Why $L_1$-norm can be important?¶

$L_1$ norm, as it was discovered quite recently, plays an important role in compressed sensing.

The simplest formulation of the considered problem is as follows:

  • You have some observations $f$
  • You have a linear model $Ax = f$, where $A$ is an $n \times m$ matrix, $A$ is known
  • The number of equations, $n$, is less than the number of unknowns, $m$

The question: can we find the solution?

The solution is obviously non-unique, so a natural approach is to find the solution that is minimal in the certain sense:

\begin{align*} & \Vert x \Vert \rightarrow \min_x \\ \mbox{subject to } & Ax = f \end{align*}
  • Typical choice of $\Vert x \Vert = \Vert x \Vert_2$ leads to the linear least squares problem (and has been used for ages).

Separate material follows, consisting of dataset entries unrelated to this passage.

A neutral In vacancy (site 5 of 6) in As6 Ga1 In6 N1 (Cm, no. 8) (42-atom supercell, referenced to the pure elements) was studied in LDA (remark: doubtful: it includes the strain energy of another functional's geometry), where its formation enthalpy equals 3.2 eV.

Within r²SCAN, Rb2HfF6 (P-3m1) is found to have a cell volume per atom of 17 Å³/atom. In the lab, it shows a volume of 17.43 Å³/atom (diffraction).

Within r²SCAN, a neutral Ti vacancy (site 2 of 3) in Ti5Ga2N3 (R-3m) (40-atom cell) is found to have an average outward displacement of the defect's nearest neighbors of 0.078 Å and a maximum host-atom displacement Δr_max of 0.089 Å.

The (10-11) facet of Ir4Ni intermetallic (R-3m, no. 166) (7.0 Å thick) was studied in vdW-DF, where its WF equals 5.0 eV.

Within PET-OMat-S (machine-learned potential), the (001) facet of niobium molybdenum germanide Nb2MoGe6 (C222, no. 21) (20.1 Å thick) is found to have a surface energy per unit area of 1.3 J/m².

Mo on the Ir site in IrAl3 intermetallic (P63/mmc, no. 194) (25% Mo-doped) was studied in LDA, where its DOS within ~0.4 eV of E_F equals 0.267 states/eV per atom.

A neutral Sn antisite on the Ge site (next to 4 Sn) in Ge3 Si7 Sn4 (P1, no. 1) (28-atom supercell, referenced to the pure elements) was studied in mBEEF (remark: doubtful: it includes the strain energy of another functional's geometry), where its formation enthalpy equals 0.3 eV.

A neutral N interstitial in W2Ir3Zn (P4/mmm) (24-atom cell, from the pure elements) was studied in HSE (remark: doubtful: it includes the strain energy of another functional's geometry), where its formation enthalpy equals 0.9 eV.

Within GGA-PBEsol, L12 TiRh3 is found to have a cell volume per atom of 14 Å³/atom. As measured, it has a volume of 13.96 Å³/atom (diffraction).

A neutral N self-interstitial in molybdenum nitride Mo2N3 (Cm, no. 8) (supercell of 30 atoms) was studied in r²SCAN, where its maximum host-atom displacement Δr_max equals 0.648 Å.

CaYSe2 (P4/mmm) was studied in r²SCAN, where its DOS within ~0.4 eV of E_F equals 0.307 states/eV per atom.

Within HSE, Y6IrO12 (R-3) is found to have a cell length a of 9.733 Å and a cell length c of 9.308 Å.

At the PET-OMat-S (machine-learned potential) level, Cd4SnS3Te2 (I4mm) shows a heat of formation of -0.35 eV/atom.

We ran DFT (PBEsol) on the Mo₄C₃(112̄0) surface (R3m) (4.5 Å film) and found that its vacuum work function is 4.33 eV.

  • The choice $\Vert x \Vert = \Vert x \Vert_1$ leads to the compressed sensing

  • It typically yields the sparsest solution

What is a stable algorithm?¶

And we finalize the lecture by the concept of stability.

  • Let $x$ be an object (for example, a vector)
  • Let $f(x)$ be the function (functional) you want to evaluate

You also have a numerical algorithm alg(x) that actually computes approximation to $f(x)$.

The algorithm is called forward stable, if $$\Vert \text{alg}(x) - f(x) \Vert \leq \varepsilon $$

The algorithm is called backward stable, if for any $x$ there is a close vector $x + \delta x$ such that

$$\text{alg}(x) = f(x + \delta x)$$

and $\Vert \delta x \Vert$ is small.

Classical example¶

A classical example is the solution of linear systems of equations using Gaussian elimination which is similar to LU factorization (more details later)

We consider the Hilbert matrix with the elements

$$A = \{a_{ij}\}, \quad a_{ij} = \frac{1}{i + j + 1}, \quad i,j = 0, \ldots, n-1.$$

And consider a linear system

$$Ax = f.$$

We will look into matrices in more details in the next lecture, and for linear systems in the upcoming weeks

In [37]:
import numpy as np
n = 20
a = [[1.0/(i + j + 1) for i in range(n)] for j in range(n)] # Hilbert matrix
A = jnp.array(a)
#rhs =  jax.random.normal(jax.random.PRNGKey(0), (n,))
rhs = jnp.ones(n)
sol = jnp.linalg.solve(A, rhs)
print(jnp.linalg.norm(A @ sol - rhs)/jnp.linalg.norm(rhs))
plt.plot(sol)
1.2877871109130684e-08
Out[37]:
[<matplotlib.lines.Line2D at 0x2f927eeb0>]
In [ ]:
rhs = jnp.ones(n)
sol = jnp.linalg.solve(A, rhs)
print(jnp.linalg.norm(A @ sol - rhs)/jnp.linalg.norm(rhs))
#plt.plot(sol)

More examples of instability¶

How to compute the following functions in numerically stable manner?

  • $\log(1 - \tanh^2(x))$
  • $\text{SoftMax}(x)_j = \dfrac{e^{x_j}}{\sum\limits_{i=1}^n e^{x_i}}$
In [ ]:
u = 300
eps = 1e-6
print("Original function:", jnp.log(1 - jnp.tanh(u)**2))
eps_add = jnp.log(1 - jnp.tanh(u)**2 + eps)
print("Attempt to improve stability by adding a small constant:", eps_add)
print("Use more numerically stable form:", jnp.log(4) - 2 * jnp.log(jnp.exp(-u) + jnp.exp(u)))
In [ ]:
n = 5
x = jax.random.normal(jax.random.PRNGKey(0), (n, ))
x = jax.ops.index_update(x, [0], 1000)
print(jnp.exp(x) / jnp.sum(jnp.exp(x)))
print(jnp.exp(x - jnp.max(x)) / jnp.sum(jnp.exp(x - jnp.max(x))))

Take home message¶

  • Floating point (double, single, number of bytes), rounding error
  • Norms are measures of smallness, used to compute the accuracy
  • $1$, $p$ and Euclidean norms
  • $L_1$ is used in compressed sensing as a surrogate for sparsity (later lectures)
  • Forward/backward error (and stability of algorithms) (later lectures)

Next lecture¶

  • Matrix norms: what is the difference between matrix and vector norms
  • Unitary matrices, including elementary unitary matrices.